Marian McGlinchey has been given a suspended jail sentence for aiding and abetting terrorism at an Easter commemoration rally in Derry over three years ago.
In November, McGlinchey, from Stockman’s Avenue in West Belfast – also known as Marian Price – pleaded guilty to aiding and abetting, counselling and procuring the address made to encourage support for the Real IRA at an Easter Rising commeoration rally in Derry City Cemetery on April 25, 2011.
The charge followed her appearance at the rally at which she was pictured holding a piece of paper for a masked man who issued threats against police officers during his address.
She also admitted to supplying a mobile phone linked to a Real IRA attack on Massereene Barracks in Antrim in which two British soldiers, Mark Quinsey and Patrick Azimkar, were shot dead in 2009.
She had been on bail since then awaiting sentencing.
At Belfast Crown Court today, she was given a nine month sentence on the Derry charge and a 12 month jail term on the Massereene charge.
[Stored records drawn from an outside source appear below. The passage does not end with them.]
r2SCAN+SOC run on niobium monocarbide (NbC) (space group P6₃/mmc, no. 194), neutral C vacancy defect (VC) (site 1 of 2), 48 atoms/cell finished: density of electronic states g(E) within roughly 0.4 eV on either side of the Fermi level = 0.387 states/eV per atom
DFT-HSE06 run on Mg₂Ni₃In₃ (space group P6₃/mcm, no. 193), neutral H interstitial (Hᵢ), 32 atoms/cell finished: density of electronic states g(E) within roughly 0.4 eV on either side of the Fermi level = 0.240 states/eV per atom
HSE12 run on CaAl₃Ge (space group P1, no. 1), Sr-on-Ca substitution (SrCa), substituted fraction x = 1/5 finished: density of electronic states g(E) within roughly 0.4 eV on either side of the Fermi level = 0.346 states/eV per atom
HISS run on Mo₃Al₂C (space group P4₁32, no. 213), Mn-on-Mo substitution (MnMo), substituted fraction x = 1/12 (remark: doubtful: the cell isn't fully relaxed) finished: density of electronic states g(E) within roughly 0.4 eV on either side of the Fermi level = 0.347 states/eV per atom, spin polarization near the Fermi level = 4.42 %, net spin magnetic moment per cell = 4.404 μB, maximum site-projected spin moment = 3.808 μB
vdW-DF2 run on MgZr₃N (space group Pm3̄m, no. 221), Hf-on-Zr substitution (HfZr), substituted fraction x = 1/24 finished: density of electronic states g(E) within roughly 0.4 eV on either side of the Fermi level = 0.580 states/eV per atom
OFR2 run on Ti₂TaSi₆ (space group C222, no. 21) finished: density of electronic states g(E) within roughly 0.4 eV on either side of the Fermi level = 0.308 states/eV per atom
DFT-HSE06 run on LaCoAs₂ (space group I4/mmm, no. 139), neutral Co vacancy defect (VCo), 32 atoms/cell (remark: doubtful: the run may have ended in a false, metastable or unconverged electronic or spin state) finished: density of electronic states g(E) within roughly 0.4 eV on either side of the Fermi level = 0.281 states/eV per atom, spin polarization near the Fermi level = 16.21 %, net spin magnetic moment per cell = 12.62 μB, maximum site-projected spin moment = 1.806 μB
DFT (LDA) run on La3BiO (space group R-3m), N substituting for O, 1 in 9 finished: density of electronic states g(E) within roughly 0.4 eV on either side of the Fermi level = 0.975 states/eV per atom
optB88-vdW run on W2MoVS8 (space group Imm2) (remark: doubtful) finished: density of electronic states g(E) within roughly 0.4 eV on either side of the Fermi level = 0.277 states/eV per atom
DFT-HSE06 run on Nb₄NiAs (space group P4/mcc, no. 124) finished: density of electronic states g(E) within roughly 0.4 eV on either side of the Fermi level = 0.588 states/eV per atom
DFT (LDA) run on Mg₃Ir₂CuIn₃ (space group P6̄2m, no. 189), Ca-on-Mg substitution (CaMg), substituted fraction x = 1/9 finished: density of electronic states g(E) within roughly 0.4 eV on either side of the Fermi level = 0.418 states/eV per atom
vdW-DF-cx run on Ba2ZnAl7 (space group P-4m2) finished: density of electronic states g(E) within roughly 0.4 eV on either side of the Fermi level = 0.305 states/eV per atom
DFT-r2SCAN run on A15 Nb₃Au finished: density of electronic states g(E) within roughly 0.4 eV on either side of the Fermi level = 1.153 states/eV per atom
DFT-HSE06 run on MgNbGa2 (space group P4/mmm) finished: density of electronic states g(E) within roughly 0.4 eV on either side of the Fermi level = 0.385 states/eV per atom
r2SCAN+D3(BJ) run on Mg₅Zn₄ (space group I4/mmm, no. 139) finished: density of electronic states g(E) within roughly 0.4 eV on either side of the Fermi level = 0.308 states/eV per atom
DFT (LDA) run on MgPt₄Pd₄ (space group I4/mmm, no. 139) finished: density of electronic states g(E) within roughly 0.4 eV on either side of the Fermi level = 1.047 states/eV per atom
r2SCAN+D3(BJ)-ATM+SOC run on Nb₃Mo₃CN₅ (space group P3m1, no. 156) finished: density of electronic states g(E) within roughly 0.4 eV on either side of the Fermi level = 0.438 states/eV per atom
DFT-HSE06 run on Y₂AuZn (space group P4/mmm, no. 123) finished: density of electronic states g(E) within roughly 0.4 eV on either side of the Fermi level = 0.504 states/eV per atom
HSE12s run on ErRu₂Sn (space group I4/mmm, no. 139) finished: density of electronic states g(E) within roughly 0.4 eV on either side of the Fermi level = 0.643 states/eV per atom, spin polarization near the Fermi level = -5.59 %, maximum site-projected spin moment = 3.049 μB
DFT-HSE06 run on Ti₄MoBi (space group C2/m, no. 12) finished: density of electronic states g(E) within roughly 0.4 eV on either side of the Fermi level = 0.478 states/eV per atom
BEEF-vdW run on Hf₂Fe₂Ir₄Co₃NiGa₄ (space group Fmm2, no. 42) finished: density of electronic states g(E) within roughly 0.4 eV on either side of the Fermi level = 0.501 states/eV per atom, spin polarization near the Fermi level = -39.03 %, maximum site-projected spin moment = 2.663 μB
r2SCAN+SOC run on Y₄Zn₃In (space group R3̄m, no. 166), neutral He interstitial (Heᵢ), 32 atoms/cell finished: density of electronic states g(E) within roughly 0.4 eV on either side of the Fermi level = 0.643 states/eV per atom
DFT-PBEsol run on Ca₂Pt₂Ge (space group Fdd2, no. 43), neutral Pt vacancy defect (VPt), 30 atoms/cell finished: density of electronic states g(E) within roughly 0.4 eV on either side of the Fermi level = 0.411 states/eV per atom
DFT-PBEsol run on Zr₂PtNiGe₄ (space group Pm, no. 6) finished: density of electronic states g(E) within roughly 0.4 eV on either side of the Fermi level = 0.462 states/eV per atom
r2SCAN+SOC run on Sc₃ZrPd₁₂ (space group P4/mmm, no. 123), neutral Sc vacancy defect (VSc) (site 2 of 2), 32 atoms/cell finished: density of electronic states g(E) within roughly 0.4 eV on either side of the Fermi level = 0.665 states/eV per atom
optPBE-vdW run on YPd4Au3 (space group Pmma), Cd substituting for Pd (site 1 of 2), 1 in 16 finished: density of electronic states g(E) within roughly 0.4 eV on either side of the Fermi level = 0.335 states/eV per atom
SCAN run on Heusler NbRu₂Al, Au-on-Nb substitution (AuNb), substituted fraction x = 1/8 finished: density of electronic states g(E) within roughly 0.4 eV on either side of the Fermi level = 0.250 states/eV per atom
optPBE-vdW run on Ca2FeIr4Ge3 (space group P-4m2), neutral Ge interstitial, 30-atom cell (remark: not the ground state) finished: density of electronic states g(E) within roughly 0.4 eV on either side of the Fermi level = 0.517 states/eV per atom, spin polarization near the Fermi level = -15.93 %, net spin magnetic moment per cell = 6.874 μB, maximum site-projected spin moment = 2.635 μB
DFT (LDA) run on Ir₄Pd₅ (space group I4/mmm, no. 139) finished: density of electronic states g(E) within roughly 0.4 eV on either side of the Fermi level = 1.426 states/eV per atom
DFT-r2SCAN run on WAlC2 (space group P3m1), N substituting for C (next to 1 Al and 3 W), 1 in 18 finished: density of electronic states g(E) within roughly 0.4 eV on either side of the Fermi level = 0.345 states/eV per atom
r2SCAN-L run on MgY₄Ga₃ (space group P4/mmm, no. 123) finished: density of electronic states g(E) within roughly 0.4 eV on either side of the Fermi level = 0.553 states/eV per atom
DFT-PBEsol run on FeVO4 (space group Pnc2) (remark: not the ground state; doubtful: the moment doesn't fit the electron count, so bands are partly filled on this k-mesh) finished: density of electronic states g(E) within roughly 0.4 eV on either side of the Fermi level = 0.423 states/eV per atom, spin polarization near the Fermi level = -49.29 %, maximum site-projected spin moment = 3.714 μB [experiment: FeVO4 (P-1): ordered moment 4.51 μB (for Fe, the largest of three sites, along the ellipse's major axis, at 2 K, by neutron diffraction)]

{"formula": "TiBr2I", "sg": "Cmcm", "xc": "rev-vdW-DF2", "formation energy [eV per atom]": -1.39}
{"formula": "TaNbMoP3", "sg": "Amm2", "case": "(010) surface, 4.9 Å film", "xc": "r²SCAN+SOC", "remark": "doubtful: the cells may differ in a second way, such as a distortion that only some of them made, so their differences needn't come from the stated change", "density of states within about 0.2 eV of the Fermi level [states/eV per atom]": 0.663}
{"formula": "Eu2SeS3", "sg": "Imm2", "xc": "PBEsol", "density of states within about 0.4 eV of the Fermi level [states/eV per atom]": 1.503, "spin polarisation near the Fermi level [%]": 93.85, "largest spin moment on one atom [μB]": 6.241, "energy of mixing from EuSe2 and EuS2 in the Immm structure [meV/atom]": -10.16}
{"formula": "Al3Au2RhZrHf2", "sg": "Amm2", "xc": "r²SCAN+SOC", "density of states within about 0.2 eV of the Fermi level [states/eV per atom]": 0.447}
{"formula": "AlCr", "sg": "Fd-3m", "xc": "r2SCAN", "theoretical widest gap near the Fermi level [eV]": 0.528, "theoretical gap between filled and empty levels [eV]": 0.528}
{"formula": "Al3Ga3As5Sb", "sg": "Pm", "case": "V_As (q = 0) defect (site 5 of 5), relative to the pure elements, supercell of 24 atoms", "xc": "r2SCAN", "formation energy [eV]": 4.14}
{"formula": "ScRbO2", "case": "(110)-oriented slab, about 10 Å thick, orientation given in the ordered crystal's axes, with potassium in place of the outermost rubidium", "xc": "HISS", "theoretical smallest direct gap [eV]": 4.708}
{"formula": "(010)-oriented CuRh5Y6 surface", "sg": "Cmmm", "case": "7.2 Å thick", "xc": "r²SCAN+SOC", "remark": "doubtful", "density of states within about 0.2 eV of the Fermi level [states/eV per atom]": 0.619}
{"formula": "(110)-oriented CoFe6 surface", "sg": "I4/mmm", "case": "4.0 Å thick", "xc": "r2SCAN", "work function [eV]": 4.84}
{"formula": "Nb2O5", "sg": "C2/m", "case": "Y_Nb defect, 1 out of 8", "xc": "HSE06", "remark": "doubtful: two programs disagree under PBEsol", "lattice constant c [Å]": 6.460}
{"formula": "ordered PbS0.25Se0.75", "sg": "P2_1/m", "case": "V_Se (q = 0) defect (site 3 of 3), relative to the pure elements, supercell of 32 atoms", "xc": "r2SCAN", "formation energy [eV]": 2.47}
{"formula": "Li2TeI6", "case": "neutral Li-on-Te antisite in a sheet, 63-atom cell", "xc": "PBEsol", "height between the outermost atoms [Å]": 3.639, "mean outward shift of the defect site's first shell of neighbours [Å]": -0.065, "largest shift of a host atom [Å]": 0.261}
{"formula": "CoFePI", "sg": "Pmm2", "case": "isolated sheet, layer count 1", "xc": "r²SCAN+rVV10", "cleavage energy [J/m²]": 0.59}
{"formula": "MoVTa2C2", "sg": "P3m1", "case": "Mn_V defect, 1 out of 4", "xc": "HISS", "remark": "doubtful: the average over energy may be far from the value at the Fermi level itself, and can even change the other way", "density of states within about 0.4 eV of the Fermi level [states/eV per atom]": 0.326}
{"formula": "Mo2SSeTe2", "sg": "Cm", "case": "isolated sheet, layer count 1", "xc": "SCAN+rVV10", "remark": "doubtful: it includes the strain energy of another functional's geometry", "formation energy [eV per atom]": -0.48}
{"formula": "Ga3FeLa3Ge2", "sg": "P31m", "xc": "HSE06", "density of states within about 0.4 eV of the Fermi level [states/eV per atom]": 0.317}
{"formula": "(100)-oriented Ni2PtCo surface", "sg": "I4/mmm", "case": "9.0 Å thick", "xc": "optB88-vdW", "magnetic moment [μB per atom]": 0.90}
{"formula": "Al6GaP4As3", "sg": "R3m", "case": "V_As (q = 0) defect (site 1 of 3), 42 atoms per supercell", "xc": "PBEsol+D3(BJ)", "remark": "doubtful: the moment doesn't fit the electron count, so bands are partly filled on this k-mesh", "net spin moment of the cell [μB]": 0.750, "largest spin moment on one atom [μB]": 0.066}
{"formula": "NiCaN", "sg": "P4_2/mmc", "case": "P_N defect, 1 out of 8", "xc": "PBEsol", "density of states within about 0.4 eV of the Fermi level [states/eV per atom]": 0.490}
{"formula": "Ga2Mg2S5", "sg": "P-3m1", "xc": "rVV10", "electron effective mass [electron masses]": 0.19}
{"formula": "CoCs2S2F", "sg": "P-3m1", "xc": "HISS", "theoretical widest gap near the Fermi level [eV]": 2.635, "theoretical gap between filled and empty levels [eV]": 2.635}
{"formula": "CoTeS2", "sg": "R-3m", "xc": "r²SCAN+rVV10", "density of states within about 0.4 eV of the Fermi level [states/eV per atom]": 0.409}
{"formula": "Sn2Sb2Te5", "sg": "P-3m1", "case": "neutral H interstitial, 36-atom cell, from the pure elements", "xc": "HSE06", "remark": "doubtful: it includes the strain energy of another functional's geometry", "formation energy [eV]": 1.36}
{"formula": "PtSnS", "sg": "Pca21", "case": "(100) surface, 6.1 Å film", "xc": "r2SCAN", "theoretical smallest direct gap [eV]": 1.419}
{"formula": "(100)-oriented W3Ta surface", "sg": "Immm", "case": "9.5 Å thick", "xc": "PBEsol", "work function [eV]": 4.28}
{"formula": "GaRh2Mn", "sg": "Fm-3m", "case": "Ni_Mn defect, with 25% nickel", "xc": "HSE06", "density of states within about 0.4 eV of the Fermi level [states/eV per atom]": 0.205, "spin polarisation near the Fermi level [%]": 10.06, "net spin moment of the cell [μB]": 16.25, "largest spin moment on one atom [μB]": 4.180}
{"formula": "Sr2RhAuN", "sg": "P4/mmm", "xc": "HSE06", "elastic constant C33 [GPa]": 300.9, "elastic constant C44 [GPa]": 24.72, "Poisson's ratio (Hill average)": 0.278, "longitudinal speed of sound in a polycrystal [km/s]": 4.063, "transverse speed of sound in a polycrystal [km/s]": 2.254, "elastic Debye temperature [K]": 266.7}
{"formula": "GeS2", "sg": "Fdd2", "case": "C substituting for S (site 1 of 3), 1 in 24", "xc": "HSE06", "theoretical widest gap near the Fermi level [eV]": 2.738, "theoretical gap between filled and empty levels [eV]": 2.738, "net spin moment of the cell [μB]": 2, "largest spin moment on one atom [μB]": 1.102, "lab value": "undoped GeS2 (phase not stated): band gap 3.4 eV"}
{"formula": "ordered Sn0.1Ge0.1Si0.8", "sg": "P1", "case": "Ge_Si (q = 0) defect (site 6 of 8), relative to the pure elements, supercell of 30 atoms", "xc": "MACE-MPA-0 (machine-learned potential)", "formation energy [eV]": 0.01}
{"formula": "NaGeBiTe3", "sg": "P3m1", "case": "V_Bi (q = 0) defect, relative to the pure elements, supercell of 24 atoms", "xc": "r2SCAN", "formation energy [eV]": 2.43}
{"formula": "(0001)-oriented Ag3Au2 surface", "sg": "R-3m", "case": "11.8 Å thick", "xc": "r²SCAN+SOC", "work function [eV]": 4.57}
{"formula": "(11-20)-oriented WNb2ZrN4 surface", "sg": "P3m1", "case": "4.5 Å thick", "xc": "optPBE-vdW", "work function [eV]": 4.09}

Both sentences are to run concurrently and were suspended for three years.
Passing sentence, Judge Kerr said although the 59-year-old had served a previous “significant” prison sentence – she was one of eight IRA members jailed for the 1973 bombing of the Old Bailey criminal court in London in which one person was killed and over 200 injured – the risk of McGlinchey reoffending was low as her health was “poor and deteriorating” and she faced a significant risk of severe depression if returned to prison.